Goodbye, Cruel World (Business)

New York Times readers will now have to look elsewhere for the latest on coffee production in Rwanda, copper strikes in Chile, or stories with headlines like "A Struggle Over Air Routes in East Asia"—the paper has folded its World Business section into Business Day. The Times' stock tables have been simplified and tossed in the main business section as well.

Catherine Mathis, a Times spokeswoman, says the move will save the paper about 14 pages a week. She wouldn't comment on how much money the Times will save, but the Voice estimates the savings on newsprint at about $2 million a year.

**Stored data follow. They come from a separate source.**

These notes report only estimates from a machine-learned model of what the named methods would give, not calculations or measurements. Some random noise has been added.

In the case of a complex of an interstitial cobalt atom and a copper substitutional in Ge, the binding energy (neutral pair from neutral constituents, positive means attraction) from ML-estimated DFT-HSE06 is 1.6 eV.
ML-estimated DFT-HSE06 | the Zr-Ta pair (Zr$_{Si}$–Ta$_{Ge}$) in zinc-blende Si$_{0.5}$Ge$_{0.5}$ (F-43m, an ordered alloy) | complex binding energy (neutral defects, positive if bound) | 2.1 eV
The short answer is that the ML-estimated DFT-HSE06 binding energy (positive if they attract) (between neutral defects) for a defect pair of scandium in an interstitial position and an aluminum substitutional on germanium (Scᵢ–Al_Ge) in zinc-blende Si₀.₅Ge₀.₅ (an ordered alloy) is about 1.5 eV.
Entry for Vac(Si)–Ta(i) in zinc-blende SiGe (modeled as an ordered alloy): ML-estimated DFT-HSE06 binding energy (positive if they attract) (between neutral defects) = 2.51 eV.
Our ML-estimated DFT-HSE06 estimate of the binding energy (positive if bound) for neutral pair from neutral constituents for the (Li_i–Cl_Ge) defect complex in diamond-cubic germanium is about 1.52 eV.
Turning to Cd on Si's site next to interstitial Mo in diamond cubic Si (Fd-3m), the ML-estimated DFT-HSE06 binding energy (neutral pair from neutral constituents, energy cost of separating the pair) amounts to 2.0 eV.
Based on ML-estimated DFT-HSE06, the interstitial-to-cluster binding energy for the Fe interstitial bound to the In4V complex in diamond cubic Si (Fd-3m) (remark: all defects neutral) is estimated at 1.8 eV.
The ML-estimated DFT-HSE06 value of the neutral-interstitial binding energy for diamond cubic Si containing a single Ag interstitial attached to the GaV complex is about 4.06 eV.
Using ML-estimated DFT-HSE06, we find that the total vacancy-dopant binding energy for a monovacancy with two Si and two Be substituted in its first shell in Ge (remark: all defects neutral) is 1.2 eV.
Entry for a Re–Ta defect pair (Re$_\text{Ge}$–Ta$_\text{Si}$) in zincblende Si$_{0.5}$Ge$_{0.5}$ (alloy with ordered site occupancy): ML-estimated DFT-HSE06 binding energy E$_b$ for neutral defects (positive means attraction) = 2.28 eV.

Yes, but at what cost? Getting to the World Business section was truly a mark of accomplishment. When you hit that first story about industrial output in Thailand or unemployment benefits in Germany, you knew you were either a) really doing your homework or b) trapped in a subway car between stations on the morning commute. In either case, the reader of World Business felt, well, worldly—proud to slap Section W on the lunch counter and order not just any salad, but a Greek salad ... with French dressing, merci very mucho!

Even as the Times is saying auf Wiedersehen to the World Business section, it's saying hello to Metro Boston, the free daily tabloid produced by the same firm that does Metro New York and other Metros in 17 countries around the world. The Times is acquiring a 49 percent stake in Metro Boston, with its readership of 300,000 and $10 million in revenue last year—for $16.5 million.

But since the Times already owns the Boston Globe, the rival Boston Herald is crying foul. The Herald reports that publisher Patrick J. Purcell "intends to contest the deal on the grounds that it would give the Globe, the largest newspaper in Eastern Massachusetts, too much media concentration in a single market. He said the deal does not meet Justice Department standards."

In a statement announcing the deal, Globe publisher Richard Gilman said, "Metro Boston is a natural complement to The Globe's strong readership base and advertising position. With this partnership, we will add to the unmatched reach and impact that we provide to advertisers in the Boston market."

The statement adds that between the Globe and Metro, "Duplication among readers is limited, making the partnership strategic for both entities and providing enhanced efficiency for advertisers." It also notes, "Metro's editorial format will not change as a result of this transaction, and the Globe newsroom will not be involved in the editing of the paper."